Start of DOCUMENT PASSAGE

With the Kings struggling out of the gate and playing just well enough to not be in the cellar but not well enough to be in the playoffs, many fans have grown more and more fed up with the current iteration of the team. It’s become a very common refrain amongst some fans that the team should start over and fully embrace a new rebuild, the thinking being that star center DeMarcus Cousins isn’t likely to stay in Sacramento beyond his current contract and the team doesn’t have the pieces around him to get good enough in a quick enough amount of time to convince him to stay.

But it’s not as simple as cutting bait with Cousins for as many assets as you can get. Thanks to Sacramento’s previous strategy of “mortgage the future” to try to become a playoff team, the cost could be high should they start tanking this year or the next.

The biggest culprit is the summer of 2015’s trade with the Philadelphia 76ers. That trade, which opened up the team’s cap space to sign Kosta Koufos, Marco Belinelli and Rajon Rondo cost the Kings a young prospect in Nik Stauskas (who is finally starting to show some promise in his third year), the right to swap picks in 2016 and 2017, and an unprotected 1st round pick in either 2018 or 2019. For those wondering why it’s 2018 or 2019, that’s because Sacramento currently owes a top-10 protected pick to Chicago as part of the 2011 trade that sent Omri Casspi to Cleveland for J.J. Hickson. The Kings have managed to suck for so long that they have a legitimate opportunity to fully extinguish the protections on that pick and not owe the Bulls anything, as long as they don’t finish 11th or better. Should they accomplish that, then they would owe Philadelphia their 2018 pick no matter what it is. (UPDATE: As has been pointed out to me in the comments, since the Kings didn’t convey their pick to the Bulls last year, the 76ers own the 2019 pick as picks can’t be traded in back to back years. So 2019, not 2018.)

End of DOCUMENT PASSAGE

REQUIRED ACTION:
List every basketball player named in the passage about the Sacramento Kings, giving each name in full and in order of first appearance.

Start of EXCERPTED RECORDS

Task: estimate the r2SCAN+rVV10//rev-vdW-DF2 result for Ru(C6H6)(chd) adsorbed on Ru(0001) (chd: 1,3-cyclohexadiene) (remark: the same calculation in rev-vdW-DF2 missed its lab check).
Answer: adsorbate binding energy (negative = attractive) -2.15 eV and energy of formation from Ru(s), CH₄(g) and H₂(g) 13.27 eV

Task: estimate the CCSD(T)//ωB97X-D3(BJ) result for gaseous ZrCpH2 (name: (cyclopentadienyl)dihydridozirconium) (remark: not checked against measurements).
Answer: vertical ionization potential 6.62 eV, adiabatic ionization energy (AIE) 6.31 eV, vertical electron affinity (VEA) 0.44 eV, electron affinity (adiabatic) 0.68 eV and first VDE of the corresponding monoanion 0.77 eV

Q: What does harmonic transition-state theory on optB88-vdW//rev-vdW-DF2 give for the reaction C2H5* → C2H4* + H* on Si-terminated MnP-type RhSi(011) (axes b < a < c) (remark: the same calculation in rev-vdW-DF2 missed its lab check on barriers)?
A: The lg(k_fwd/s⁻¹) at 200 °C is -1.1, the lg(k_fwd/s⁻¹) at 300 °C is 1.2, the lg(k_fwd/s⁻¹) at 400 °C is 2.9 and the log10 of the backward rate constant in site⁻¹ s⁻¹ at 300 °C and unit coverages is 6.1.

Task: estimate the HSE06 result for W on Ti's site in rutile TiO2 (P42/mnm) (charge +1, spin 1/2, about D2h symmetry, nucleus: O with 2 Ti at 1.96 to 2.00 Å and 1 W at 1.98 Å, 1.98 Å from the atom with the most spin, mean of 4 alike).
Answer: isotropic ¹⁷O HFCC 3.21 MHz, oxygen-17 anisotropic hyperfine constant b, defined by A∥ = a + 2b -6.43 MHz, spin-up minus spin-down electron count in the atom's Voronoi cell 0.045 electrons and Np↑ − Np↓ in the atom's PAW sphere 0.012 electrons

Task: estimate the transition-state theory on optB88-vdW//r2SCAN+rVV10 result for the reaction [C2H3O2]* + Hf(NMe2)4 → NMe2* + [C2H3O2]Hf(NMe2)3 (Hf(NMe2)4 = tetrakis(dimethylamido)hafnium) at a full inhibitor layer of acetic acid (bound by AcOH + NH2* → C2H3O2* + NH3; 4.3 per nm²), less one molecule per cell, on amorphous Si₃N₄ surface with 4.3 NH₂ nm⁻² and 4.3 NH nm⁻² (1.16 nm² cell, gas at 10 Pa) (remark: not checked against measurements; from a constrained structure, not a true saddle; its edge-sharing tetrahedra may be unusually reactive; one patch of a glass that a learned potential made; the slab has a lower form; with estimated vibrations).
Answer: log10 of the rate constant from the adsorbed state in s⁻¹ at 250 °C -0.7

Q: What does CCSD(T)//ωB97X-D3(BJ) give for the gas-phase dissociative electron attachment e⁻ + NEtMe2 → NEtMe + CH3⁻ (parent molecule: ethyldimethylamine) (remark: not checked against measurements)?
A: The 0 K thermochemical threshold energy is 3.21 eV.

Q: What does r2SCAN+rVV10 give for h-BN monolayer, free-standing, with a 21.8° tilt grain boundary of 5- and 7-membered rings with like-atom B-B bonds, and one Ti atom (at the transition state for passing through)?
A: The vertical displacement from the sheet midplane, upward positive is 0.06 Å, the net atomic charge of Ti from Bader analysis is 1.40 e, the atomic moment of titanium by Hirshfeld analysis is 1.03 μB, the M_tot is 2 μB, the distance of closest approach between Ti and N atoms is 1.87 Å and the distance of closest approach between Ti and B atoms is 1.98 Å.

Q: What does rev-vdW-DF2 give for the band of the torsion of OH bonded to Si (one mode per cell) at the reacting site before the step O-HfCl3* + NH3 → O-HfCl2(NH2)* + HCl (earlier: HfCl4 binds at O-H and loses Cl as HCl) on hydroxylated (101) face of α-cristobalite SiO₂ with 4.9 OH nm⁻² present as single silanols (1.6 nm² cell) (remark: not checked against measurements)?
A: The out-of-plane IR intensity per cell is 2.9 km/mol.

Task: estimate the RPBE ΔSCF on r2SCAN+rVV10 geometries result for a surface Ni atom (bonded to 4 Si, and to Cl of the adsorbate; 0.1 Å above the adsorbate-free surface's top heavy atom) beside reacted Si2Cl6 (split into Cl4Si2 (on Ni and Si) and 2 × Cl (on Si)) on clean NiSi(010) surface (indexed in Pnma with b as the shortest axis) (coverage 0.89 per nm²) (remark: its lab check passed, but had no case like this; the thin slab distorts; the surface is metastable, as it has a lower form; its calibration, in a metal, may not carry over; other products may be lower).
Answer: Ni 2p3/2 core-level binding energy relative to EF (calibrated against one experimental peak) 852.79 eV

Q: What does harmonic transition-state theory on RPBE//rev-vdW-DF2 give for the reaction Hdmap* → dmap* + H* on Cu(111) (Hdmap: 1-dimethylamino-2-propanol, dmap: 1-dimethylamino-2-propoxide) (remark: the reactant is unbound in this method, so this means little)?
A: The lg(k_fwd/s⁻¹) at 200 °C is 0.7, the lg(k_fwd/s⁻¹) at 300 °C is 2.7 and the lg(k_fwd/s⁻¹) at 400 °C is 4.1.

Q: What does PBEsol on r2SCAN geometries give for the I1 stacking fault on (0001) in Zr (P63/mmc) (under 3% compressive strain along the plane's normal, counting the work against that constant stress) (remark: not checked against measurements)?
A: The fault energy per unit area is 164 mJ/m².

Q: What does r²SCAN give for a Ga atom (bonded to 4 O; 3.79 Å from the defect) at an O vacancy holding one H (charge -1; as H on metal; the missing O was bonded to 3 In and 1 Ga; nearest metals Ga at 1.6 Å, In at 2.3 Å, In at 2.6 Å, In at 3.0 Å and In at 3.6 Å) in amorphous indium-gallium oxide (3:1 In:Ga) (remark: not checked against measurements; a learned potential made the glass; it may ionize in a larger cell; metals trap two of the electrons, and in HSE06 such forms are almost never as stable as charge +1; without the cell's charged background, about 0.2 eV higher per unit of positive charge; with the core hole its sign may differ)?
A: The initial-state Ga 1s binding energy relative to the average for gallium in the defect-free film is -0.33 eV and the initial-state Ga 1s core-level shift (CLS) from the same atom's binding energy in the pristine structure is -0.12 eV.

End of EXCERPTED RECORDS

EXERCISE OUTPUT:
DeMarcus Cousins, Kosta Koufos, Marco Belinelli, Rajon Rondo, Nik Stauskas, Omri Casspi, J.J. Hickson